Professor Ivelaw Griffith and Clive Munroe Jr.
 
As discussions heighten about the use of body-worn cameras for members of the Jamaica Constabulary Force, a US based security expert has asserted that Jamaica is lagging behind several other Caribbean nations with its implementation.
 
There have been calls for the police to use body worn cameras during operations.
 
The call grew even louder following the fatal shooting of 22 year-old Jahmar Farquharson in Four Paths, Clarendon on September 15
 
Professor Ivelaw Griffith, Senior Associate with the Centre for Strategic & International Studies in Washington DC,  said on Sunday that several other Caribbean jurisdictions are ahead of Jamaica in the implementation of body-worn cameras, citing St.

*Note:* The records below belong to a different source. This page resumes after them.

Computed values

Ba6Zn6Ge3SnSi2 in P-62m by SOGGA (remark: doubtful: it includes the strain energy of another functional's geometry) → enthalpy of mixing ΔH_mix from the P-6m2 end members Ba2Zn2GeSn and Ba2Zn2GeSi -2.215 meV atom⁻¹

DFT results

Crystal	Space group	Case	observed	Theory	Remark	Result
cubic AlGa12Y4	Im-3m	-	-	r2SCAN	-	magnetization M 0.00 μ_B/atom
trigonal MnVP2	P-3m1	-	-	r2SCAN	-	magnetization M 0.00 μ_B/atom
cubic Nb4Sr3O12 (3 1 0) surface	Im-3	-	-	r2SCAN+rVV10	-	surface formation energy 1.54 J m-2
monoclinic TiZn7Cd24O32	Cm	-	-	r2SCAN	-	bulk modulus B0 112 GPa
triclinic In8Zn7CdP8S8	P1	-	-	HSE06	-	average volume per atom 23.4 A^3/atom
Sr4V4O11	R-3m	-	-	HSE06	-	theoretical bandgap energy 2.05 eV
PtIr7N16	P1	(010) surface	-	r2SCAN	-	surface formation energy 1.03 J m-2
rhombohedral Sc4Mg3O9	R3	-	-	HSE06	-	theoretical Eg^dir 6.03 eV
orthorhombic AgAsSe	Pnma	-	-	r2SCAN	-	ΔEf -0.09 eV atom⁻¹
La2Hf2O7	Cmc21	-	-	HSE06	-	magnetization M 0.00 μ_B/atom
ScNi2As2	P4/nmm	-	-	r2SCAN	-	calculated density 6.92 g/cm^3; formation energy with respect to competing phases 122 meV/atom; cohesive energy per atom 4.48 eV atom⁻¹; D(EF) 0.57 per eV per atom
BaZnIn	Pnma	-	-	r2SCAN	-	ΔEf -0.42 eV atom⁻¹
monoclinic GdK3F6	P21/c	-	-	PBEsol ΔSCF, scaled to measurement	-	estimated E_abs (Ce³⁺, lowest 4f→5d) 4.08 eV
orthorhombic ZnMn2N	Cmcm	-	-	r2SCAN	-	average volume per atom 11.7 A^3/atom
stibnite (antimony(III) sulfide)	-	-	volume = 24.25 Å³/atom (diffraction)	r2SCAN+rVV10	-	average volume per atom 24.7 A^3/atom
tetragonal Ga2ZnSiAs4 (1 0 2) surface	I-42m	-	-	RPBE	relaxed again to a volume 8% larger than its try's	RPBE-calculated hydrogen adsorption energy ΔE_H* -0.11 eV
rhombohedral BiIn2Te (10-17) surface	R-3m	-	-	r2SCAN+rVV10	-	surface formation energy 0.48 J m-2
tetragonal Li2VSiO5 (lithium vanadyl silicate)	P4/nmm	-	-	r2SCANh	-	theoretical Eg^dir 3.22 eV; calculated density 3.23 g/cm^3; formation energy with respect to competing phases -8 meV/atom
cubic MgO (magnesia)	Fm-3m	(1 0 0)-oriented surface	surface energy = 1.2 J/m² ((100) face, fracture energy, fracture experiments)	r2SCAN+rVV10	-	surface formation energy 1.27 J m-2
GeSb2Se4	R3m	-	-	HSE06+D3	-	ΔEf -0.24 eV atom⁻¹
orthorhombic IrRu2	Cmcm	-	-	r2SCAN+rVV10	-	ΔEf -0.06 eV atom⁻¹
tetragonal Ni2LuGe2 (0 0 1) surface	I4/mmm	nonmagnetic calculation	-	r2SCAN	-	surface formation energy 1.50 J m-2
In2MoO6	P42/mnm	-	-	HSE06	-	theoretical Eg^dir 2.33 eV; theoretical electronic band gap Eg with SOC included 2.33 eV
clinopyroxene NiCaGe2O6	-	-	-	HSE06	-	magnetization M 0.00 μ_B/atom
CaAgZn	C2/m	-	-	r2SCAN	-	bulk modulus B0 53 GPa
Ni	Fm-3m	no spin	-	r2SCAN+rVV10	-	ΔEf 0.12 eV atom⁻¹
orthorhombic InPbLiO4	Imma	-	-	r2SCAN+rVV10	-	calculated density 6.96 g/cm^3; formation energy with respect to competing phases 22 meV/atom; cohesive energy per atom 4.26 eV atom⁻¹
tetragonal Au2Ti	I4/mmm	nonmagnetic calculation	-	r2SCAN	-	calculated density 14.55 g/cm^3; cohesive energy per atom 4.31 eV atom⁻¹; D(EF) 0.708 per eV per atom
tetragonal AlHf2Si2	P4/mbm	-	-	r2SCAN+rVV10	-	area-weighted mean surface energy from the Wulff construction 1.61 J m-2; flatness of the equilibrium crystal habit 1; Wulff shape elongation 1.16; sphericity (Wulff construction) 0.95; E_form (5 nm NP) -0.383 eV atom⁻¹
half-Heusler MgLiP	-	-	-	evGW0 from r2SCAN	-	smallest direct gap from eigenvalue self-consistent GW0 3.96 eV
Hf3MnFe8	P3m1	-	-	r2SCAN	-	magnetization M 1.58 μ_B/atom
tetragonal ordered Mg0.5Hg0.5Te	I-42d	-	-	r2SCAN+rVV10	-	hydrogenic donor binding energy 11.1 meV; donor Bohr radius 50.7 Å; total (electronic + ionic) dielectric constant ε0 for screening of a point charge 12.8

Eustacius, Bonaire, Saaba, The Bahamas, US Virgin Islands and Guyana.
 
He noted, however, that some other countries have been "backsliding," on their commitment to introduce body-worn cameras, citing Trinidad & Tobago, which had initiated this policy a year ago, "but recently they canceled the order for about a thousand, citing financial difficulties."
 
Professor Griffith, speaking on Radio Jamaica's That's a Rap, said, with Jamaica being "one of the more forward-looking jurisdictions, there's disappointment with regard to this issue of body cameras.
 
He also noted that Jamaica stands out with instances of criminality perpetrated by persons who are supposed to be protecting the society, assertig "that is not speculation; the hard data is evidence of that reality."
 
Agaist the background of "that reality," he said said it was "reasonable to say that Jamaica has been lagging in the body cameras aspect of fighting the criminality within the Force."
 
 
Move quickly
 
Attorney-at-law Clive Munroe Jr., also speaking on That's a Rap, urged the  government to move with alacrity to acquire the body worn cameras for members of the Jamaica Constabulary Force. 
 
He said transparency in police operations will help to allay fears of extrajudicial killings.
 
While acknowledging that "the police have done good work in lowering (particularly) the murder figures," he said "those gains will be stained if it is that the citizenry believe, more and more, that many of those gains are being done essentially by cheating the system."
 
It was therefore imperative to adopt the use of body-worn cameras as quickly as possible, he said, "not just because it assists the police but because the technology, for the average person, has moved in that direction as well."
 
"Between the dashcam and the in-home cameras and camera systems, they (the citizens) have overtaken much of that, evidentially, already, so, for their own benefit, the police need to move in this direction," he noted.